Ted Osius, former US ambassador to Vietnam and, most recently, Google’s vice president for public policy and government in the Asia Pacific region, has a forthcoming book entitled Nothing is Impossible: America’s Reconciliation with Vietnam. This essay is not about the book but rather a counterpoint to the manner in which he chose to announce it on social media and the name he dropped to help him hawk it.

Rest assured, I will connect the dots leading from Aldous Huxley’s prescient observation to the mindset and moral code required to engage in what someone like Mr. Osius believes is honor by association. Note that this is a selective, not a blanket condemnation of Osius’ modus vivendi. That doesn’t make it any less damning.
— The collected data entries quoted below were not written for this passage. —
Relaxed structures from a DFT study of W in place of Nb at the 180° domain wall on (11-20) in R3c LiNbO3

They can include metastable forms and reference structures, such as a clean host or a free molecule. Learned potentials proposed many of the starting structures, and made any amorphous part.

The defect with the wall at one place (Li44Nb43O132W, charge +1), relaxed in r2SCAN+rVV10:
220
Lattice="9.2254 2.9541 0 -9.2254 5.9081 0 4.6119 1.4767 28.1051" pbc="T T T"
O -1.566 2.248 0.288
O 3.058 4.885 0.33
O -6.178 5.202 0.286
O -1.557 7.838 0.331
O 3.15 2.033 0.621
O -1.462 4.987 0.623
Nb 4.098 3.523 1.249
Nb -0.516 6.479 1.249
Nb -2.809 3.507 1.307
Li 0.192 3.563 1.327
Li 7.059 3.565 1.298
Nb -7.419 6.461 1.313
Li -4.416 6.515 1.326
Li 2.447 6.519 1.297
O 5.47 4.975 1.953
O 0.859 7.928 1.953
O 5.457 2.266 2.205
O 0.844 5.22 2.205
O 0.876 1.919 2.262
O -3.736 4.874 2.263
O -1.423 3.383 2.822
O -6.035 6.338 2.822
O 3.179 3.744 2.919
O -1.433 6.698 2.919
O 7.787 3.499 3.162
O 3.175 6.454 3.162
Nb -0.525 2.028 3.831
Li 2.49 2.067 3.819
Nb -5.135 4.98 3.832
Li -2.123 5.021 3.817
Nb 1.775 4.985 3.836
Li 4.762 4.977 3.841
Nb -2.838 7.94 3.838
Li 0.148 7.931 3.84
O 0.875 3.484 4.502
O -3.737 6.439 4.502
O 0.876 0.77 4.739
O -3.736 3.725 4.739
O 5.511 3.388 4.83
O 0.899 6.342 4.831
O 3.205 4.865 5.385
O -1.407 7.819 5.385
O -1.431 2.247 5.477
O -6.043 5.202 5.477
O 3.182 2.007 5.713
O -1.43 4.961 5.713
Nb -2.83 3.506 6.389
Li 0.181 3.544 6.4
Nb 4.081 3.51 6.376
Li 7.067 3.502 6.374
Nb -7.444 6.46 6.387
Li -4.434 6.498 6.398
Nb -0.528 6.463 6.373
Li 2.454 6.456 6.374
O 5.481 4.976 7.053
O 0.869 7.93 7.054
O 5.487 2.265 7.296
O 0.873 5.221 7.297
O 0.883 1.908 7.394
O -3.73 4.861 7.394
O -1.431 3.397 7.952
O 3.152 3.743 8.012
O -6.043 6.352 7.952
O -1.46 6.695 8.011
O 7.777 3.497 8.261
O 3.164 6.452 8.262
Nb -0.504 2.028 8.911
Li 2.499 2.083 8.888
Nb -5.117 4.984 8.911
Li -2.109 5.035 8.891
Li 4.758 5.044 8.915
Li 0.149 7.997 8.918
Nb 1.794 4.998 8.964
Nb -2.815 7.947 8.959
O 0.842 3.512 9.593
O -3.769 6.465 9.594
O 5.37 3.408 9.88
O 9.962 3.729 9.927
O 0.753 6.361 9.887
O 5.349 6.682 9.929
O 3.075 4.84 10.519
O -1.537 7.796 10.519
O 7.682 5.167 10.556
O 3.069 8.121 10.556
O 2.973 2.108 10.846
O -1.641 5.062 10.851
Li 1.322 3.54 11.534
Li 8.281 3.526 11.515
Nb -2.592 3.563 11.455
Nb 4.328 3.593 11.499
Nb -7.203 6.518 11.455
Li -3.292 6.493 11.541
Li 3.671 6.479 11.511
Nb -0.293 6.554 11.509
O 5.259 5.079 12.177
O 0.646 8.037 12.178
O 0.667 1.89 12.431
O -3.947 4.841 12.434
O 5.242 2.226 12.49
O 0.628 5.181 12.492
O 2.935 3.708 13.049
O -6.302 6.306 13.149
O -1.682 6.671 13.055
O -1.691 3.353 13.152
O 7.553 3.607 13.395
O 2.946 6.555 13.386
Li 3.62 2.07 14.039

Huxley goes on to say that the people he describes are only normal “in relation to a profoundly abnormal society. Their perfect adjustment to that abnormal society is a measure of their mental sickness. These millions of abnormally normal people, living without fuss in a society to which, if they were fully human beings, they ought not to be adjusted.” Hold that thought until the end.

State-Sanctioned Murder by Fiat and the Personal Touch

Ironically or maybe not, those of us who unwaveringly choose to side with the victims and tormented over the victimizers and the tormentors are often the target of scorching criticism from those who accept and support the system as is, be they people of power and influence, or the unthinking, uncaring legion of the like-minded.

This confirms what Huxley observed and George Orwell wrote about in the draft preface to the first edition of Animal Farm: “Unpopular ideas can be silenced, and inconvenient facts kept dark, without the need for any official ban. …At any given moment there is an orthodoxy, a body of ideas which it is assumed that all right-thinking people will accept without question. It is not exactly forbidden to say this, that or the other, but it is ‘not done’ to say it, just as in mid-Victorian times it was ‘not done’ to mention trousers in the presence of a lady.”

This infuses the debate about US-sponsored state terrorism, e.g., murdering and displacing hundreds of thousands and even millions of fellow human beings in pursuit of cold, calculating political goals. In the US, it is a phenomenon that most “right-thinking people” accept without question, based on how Madeleine Albright, George W. Bush, Henry Kissinger, Bob Kerrey, Colin Powell, and a long list of other former and current leaders, are treated and feted.

Noam Chomsky said in a 1990 speech that “If the Nuremberg laws were applied, then every post-war American president would have been hanged” – in reference to the International Military Tribunal at Nuremberg in 1946. That same logic applies to many of their underlings who have had a hand in policy making and implementation. Apologies and backtracking don’t count; they’re meaningless to those who are no longer among the living.

In the trenches, quite literally, representatives of the US government and people routinely get away with murder. A veteran by the name of US Army Sgt. Roy E. Bumgarner (1930-2005) liked killing with impunity so much that he spent seven years in Vietnam doing it.

Nick Turse, author of the bestselling Kill Anything That Moves – The Real American War in Vietnam, wrote how “war always exalts and elevates psychotic killers. And Vietnam became their playground.” Bumgarner reportedly had at least 1,500 “enemy” KIAs, “excessive even by the standards of Vietnam.” Many of his confirmed victims were unarmed women, children, and the elderly.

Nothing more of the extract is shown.